The People of the State of New York, Respondent, v. Jerome Reyes, Defendant-Appellant.


Decided: January 28, 2010

Mazzarelli, J.P., Sweeny, Moskowitz, Manzanet-Daniels, Román, JJ. Richard M. Greenberg, Office of the Appellate Defender, New York (Margaret E. Knight of counsel), for appellant. Robert T. Johnson, District Attorney, Bronx (Cynthia A. Carlson of counsel), for respondent.


Judgment, Supreme Court, Bronx County (Barbara F. Newman, J.), rendered December 13, 2006, convicting defendant, after a jury trial, of falsifying business records in the second degree, and sentencing him to a term of 3 years, with 200 hours of community service and a fine of $750, unanimously reversed, on the facts, and the indictment dismissed.

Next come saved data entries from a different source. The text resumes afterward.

Simulation summary

| Formula | Symmetry | System | Theory | Remark | Result |
|---|---|---|---|---|---|
| RuPdInGa | Pmmm | - | BEEF-vdW | - | N(E) within ~0.2 eV of EF 0.422 states/eV per atom; average band velocity magnitude at EF 5.191 10⁵ m/s; orientationally averaged unscreened plasma frequency 4.730 eV; direction-averaged ρλ 13.93 10⁻¹⁶ Ω m² |
| Ti2Zr3WC3 | P3m1 | on the lattice of Ti2Ta3WC3 | HSE06 | - | N(E) within ~0.2 eV of EF 0.510 states/eV per atom |
| Co3NiRu4 | Im-3m | - | HSE06 | - | N(E) within ~0.2 eV of EF 0.364 states/eV per atom; spin polarization near the Fermi level -61.04 %; highest spin magnetic moment among all atomic sites 2.364 Bohr magnetons |
| tetragonal Al1 Ca1 N3 Sr2 | P4/mmm | - | rVV10 | - | N(E) within ~0.2 eV of EF 0.152 states/eV per atom |
| triclinic P1 Sb3 | P-1 | - | r2SCAN+D3(BJ) | - | N(E) within ~0.2 eV of EF 0.043 states/eV per atom |
| orthorhombic Cu1 Sb1 Te1 | Pmn21 | on the lattice of NiSbTe | PBEsol | - | N(E) within ~0.2 eV of EF 0.389 states/eV per atom; orientationally averaged unscreened plasma frequency 4.697 eV; direction-averaged ρλ 16.03 10⁻¹⁶ Ω m² |
| orthorhombic Co1 Hf2 N1 | Cmcm | - | r2SCAN | - | N(E) within ~0.2 eV of EF 0.624 states/eV per atom |
| RbKHgP | P63mc | - | PBEsol | - | N(E) within ~0.2 eV of EF 0.740 states/eV per atom; single-crystal elastic constant C11 14.07 GPa; single-crystal elastic constant C12 26.56 GPa; single-crystal elastic constant C13 9.85 GPa; single-crystal elastic constant C33 22.61 GPa; single-crystal elastic constant C44 9.92 GPa |
| PtBiTe | Pmn21 | +2.4% uniaxial strain along [001], other dimensions held | MS2 | - | N(E) within ~0.2 eV of EF 0.540 states/eV per atom |
| tetragonal Pd2 Sc1 Zn3 | P4mm | - | r2SCAN | - | N(E) within ~0.2 eV of EF 0.384 states/eV per atom |
| orthorhombic nickel monoaluminide | Pmmn | - | HSE06 | - | N(E) within ~0.2 eV of EF 0.379 states/eV per atom; average band velocity magnitude at EF 6.699 10⁵ m/s |
| monoclinic Fe5 Ru1 | C2/m | - | r2SCAN | - | N(E) within ~0.2 eV of EF 0.724 states/eV per atom; spin polarization near the Fermi level -16.70 %; highest spin magnetic moment among all atomic sites 2.841 Bohr magnetons |
| trigonal ditantalum silicide | P-3m1 | -3% biaxial strain in the (10-10) plane, other dimensions held | mBEEF | - | N(E) within ~0.2 eV of EF 0.394 states/eV per atom; average band velocity magnitude at EF 5.923 10⁵ m/s; strain energy per atom 43.13 meV atom⁻¹; mean in-plane stress σ∥ (positive = tensile) -14.51 GPa |
| trigonal Ag2 La1 Sb2 Zr1 | P-3m1 | - | AM05 | - | N(E) within ~0.2 eV of EF 0.484 states/eV per atom |
| orthorhombic In1 Sn1 Ti1 | Cmcm | - | HSE06 | doubtful: the k-mesh, or the interpolation on it, may be too coarse | N(E) within ~0.2 eV of EF 0.356 states/eV per atom |
| tetragonal Ag1 Cd1 Ti1 Zn1 | P4mm | on the lattice of TiAgZnIn | optB86b-vdW | - | N(E) within ~0.2 eV of EF 0.766 states/eV per atom; average band velocity magnitude at EF 3.844 10⁵ m/s |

{"compound": "Cu", "space_group": "Fm3̄m, #225", "system": "adsorbed Se* on the (111) facet, surface: vicinal (332) (unreconstructed), step: B (close-packed, triangular microfacet), terrace width: 11.7 Å, coverage: 1 Se/7.6 Å of step, site: mid-terrace hcp hollow, coordination: 3 Cu_terrace", "method": "DFT-PBEsol", "remark": "not checked against measurements", "energy relative to its best terrace site [eV]": 0.01}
r²SCAN run on NbTaZnBa3O9 (space group P3m1, #156) finished: mean atomic volume = 13.8 Å3/atom
rVV10 run on C18H14O2S2 (space group P-1, #2) finished: mean atomic volume = 10.2 Å3/atom; vs experiment: volume = 10.94 Å³/atom (293 K, diffraction)
PBEsol run on Mn2B (space group Fddd, #70), biaxially strained by +1.5% in the (100) plane finished: mean atomic volume = 8.7 Å3/atom; vs experiment: unstrained Mn2B (I4/mcm): volume = 9.29 Å³/atom (diffraction)
LDA run on Ti2FeSi2 (space group C2/m, #12), biaxially strained by -3% in the (001) plane finished: mean atomic volume = 12.8 Å3/atom
PBEsol run on Co4CuSe8 (space group F-43m) finished: mean atomic volume = 17.9 Å3/atom
r²SCAN+D3(BJ) run on C7H4Cl2O (space group P21, #4) finished: mean atomic volume = 12.2 Å3/atom; vs experiment: volume = 12.56 Å³/atom (120 K, diffraction)
r²SCAN run on Cd4Mg3Se7 (space group R3m, #160) finished: mean atomic volume = 27.8 Å3/atom
rev-vdW-DF2 run on Hg4Zn4S7Se (space group P3m1) finished: mean atomic volume = 23.4 Å3/atom
r²SCAN run on MgSiAsP (space group C2, #5), C2-type ordering finished: mean atomic volume = 22.0 Å3/atom
PBEsol run on AuNa2K3O2Te (space group P-4m2, #115), biaxially strained by +2% in the (001) plane finished: mean atomic volume = 27.3 Å3/atom
r²SCAN run on Mn4PbSe2Te3 (space group I-4m2, #119) finished: mean atomic volume = 31.9 Å3/atom
PBEsol run on Al3Cu2 (space group P-3m1, #164), uniaxial [1-100] strain of +0.8% finished: mean atomic volume = 14.6 Å3/atom
r²SCAN+D4 run on CS14 (space group R-3m, #166), at p = 6 GPa finished: mean atomic volume = 20.1 Å3/atom; vs experiment: CS14 (R-3m) at ambient pressure: volume = 25.30 Å³/atom (diffraction)
PBEsol run on NaBaSeF (space group P4/nmm, #129) finished: mean atomic volume = 23.6 Å3/atom
PET-OMat-S (machine-learned potential) run on HfTa3O6 (space group R-3) finished: mean atomic volume = 14.2 Å3/atom
PBEsol run on Lu3O4Br (space group P4/mmm, #123) finished: mean atomic volume = 16.0 Å3/atom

First-principles data

We ran DFT-HSE06 on a pair made of nitrogen at the oxygen position and an interstitial hydrogen atom in corundum (aluminum(III) oxide) (charge -1, spin 1/2, about C1 symmetry, nucleus: Al with 6 O at 1.88 to 1.97 Å and 1 H at 1.93 Å, 1.93 Å from the atom with the most spin) (remark: this charge is never the stable one; the isotropic part lacks core polarization) and found that its smallest-magnitude principal value of the ²⁷Al hyperfine tensor is -19.5 MHz, its principal ²⁷Al hyperfine coupling of second-largest magnitude is -29.5 MHz and its largest-magnitude principal component of A(²⁷Al) is -29.5 MHz.
We ran DFT-HSE06 on carbon at the aluminum position in wurtzite aluminium nitride (charge 0, spin 1/2, about Cs symmetry, nucleus: Al with 4 N at 1.87 to 2.03 Å, 3.15 Å from the atom with the most spin) (remark: the isotropic part lacks core polarization) and found that its smallest-magnitude principal value of the ²⁷Al hyperfine tensor is 79.5 MHz, its principal ²⁷Al hyperfine coupling of second-largest magnitude is 79.7 MHz and its largest-magnitude principal component of A(²⁷Al) is 93.7 MHz.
DFT-PBE gives an orthorhombic SrCuO2(001) slab (8.0 Å film) an electron affinity (EA) of 3.39 eV.
DFT-PBE gives a GaBSb2(11-20) slab (R3m, rhombohedral) (8.0 Å film) a calculated electronic band gap of 0.36 eV.
DFT (LDA) predicts that Ba2ScTaO6 (P4/mmm, tetragonal) has an average volume per atom of 13.4 A^3/atom.
DFT-PBEsol predicts that an Al2NP(11-20) slab (R3m, rhombohedral) (6.9 Å film) has an electron affinity (EA) of 3.94 eV.
MACE-MPA-0 (machine-learned potential) gives a wurtzite-derived MgGeN2(010) slab (16.6 Å film) a surface energy of 1.81 J/m^2.
HSE06@PBE predicts that the (010) surface of Al4As3F3 (Cm) (4.0 Å film) has a calculated direct band gap of 3.279 eV.
DFT-PBE gives MgCuPI (Pmm2, orthorhombic) an enthalpy of formation of -0.29 eV/atom.
DFT-PBE predicts that Ta3NbV2AsP5 (Cm) (remark: doubtful: it includes the strain energy of another functional's geometry) has an enthalpy of formation of -0.84 eV/atom.
revPBE predicts that a slab cut parallel to the (110) plane of Li2GaPTe (about 10 Å thick (on the ordered crystal's own axes), with Cu for the outermost Li) has a vacuum work function of 4.85 eV.
optB86b-vdW gives BiSbNb2Cl16 (C2, monoclinic) (remark: doubtful: it includes the strain energy of another functional's geometry) an enthalpy of formation of -1.28 eV/atom.
DFT-r2SCAN predicts that a neutral Sc vacancy (site 4 of 4) in Sc5Ta5Ge6 (Pm) (32-atom cell) has an average outward displacement of the defect's nearest neighbors of -0.012 Å and a max. displacement of host atoms of 0.244 Å.
Stillinger-Weber (force field) predicts that CdZn3S4 (Amm2, orthorhombic) has an average volume per atom of 23.4 A^3/atom.
DFT-PBEsol gives a Ti2Mo2CN(100) slab (Imm2, orthorhombic) (6.3 Å film) a vacuum work function of 3.84 eV.
MACE-MPA-0 (machine-learned potential) gives InAl4P3As2 (Imm2, orthorhombic) an average volume per atom of 22.7 A^3/atom.
PBE+D3(BJ) gives Zn substituting for Al (site 3 of 4) in Al4TeSeS2 (P3m1) (1 in 16) a cell parameter a of 3.727 Å, a c-axis length of 15.90 Å, an average of the 4 shortest interatomic distances from the doping site of 2.424 Å and a lattice volume change on a per-atom basis of -1.651 %.
DFT-PBE predicts that Cu2In2STeSe2 (C2, monoclinic) has a density of 5.431 g/cc, an avg. NN distance r_NN of 2.444 Å, a cell parameter a of 13.21 Å, a b of 5.908 Å, a c-axis length of 5.894 Å and a lattice parameter β (conventional cell) of 116.3 deg.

Defendant was a correction officer at the Rose M. Singer Center on Rikers Island.   He was charged with, among other things, first- and third-degree rape and first- and second-degree falsifying business records, stemming from his alleged rape of an inmate in August 2003.

At the time of the alleged rape, defendant's assignment was to remain in a glass-enclosed control room overlooking two housing units.   The falsifying business records counts were based on defendant's false logbook entry that at the time in question he was helping to escort inmates to the mess hall.   The People's theory was that defendant falsely indicated he was at the mess hall in order to give himself an alibi and conceal the fact that he was in the complainant's cell sexually assaulting her.

As pertinent here, a person is guilty of second-degree falsifying business records when, “with intent to defraud, he ․ [m]akes or causes a false entry in the business records of an enterprise” (Penal Law § 175.05[1] ).   A person is guilty of first-degree falsifying business records when “he commits the crime of falsifying business records in the second degree, and when his intent to defraud includes an intent to commit another crime or to aid or conceal the commission thereof” (Penal Law § 175.10).   Hence, second-degree falsifying business records is a lesser included offense of the first-degree crime, with the sole difference between the two being that the higher crime requires a specific intent to commit or conceal another crime (see People v. Grates, 66 AD3d 1517, 1519 [2009] ).

We conclude that the court erred in submitting the second-degree crime to the jury over defendant's objection, because there was no reasonable view of the evidence that defendant committed the lesser offense but not the greater.   As noted, the People's sole theory with respect to the two counts of falsifying business records was that defendant falsely indicated in the logbook that he was off-post during the inmates' mealtime, in order to hide the fact that he had raped the complainant during that time frame.   Given this exclusive theory and the evidence adduced at trial to support it, there would be no way for the jury to acquit defendant of first-degree falsifying business records-entailing a rejection of an intent to conceal a rape-but still convict him of the second-degree count.   The People simply did not afford the jury any basis, other than intent to conceal the alleged rape, to support any finding of the generalized “intent to defraud” which is a requisite element of the second-degree crime.   To the extent the People are now arguing there was a reasonable view that defendant's false logbook entry was only intended to conceal his absence, in violation of Department of Correction rules, from his post in the control room, no such theory was ever presented at trial.   Moreover, such a theory makes no sense, because defendant would have had no reason to make a false admission that he had improperly left his assignment by going to the mess hall.

Under the facts, either defendant's intent was to conceal the alleged rape, or he had no fraudulent intent at all.   As such, only the higher count of first-degree falsifying business records should have been submitted to the jury.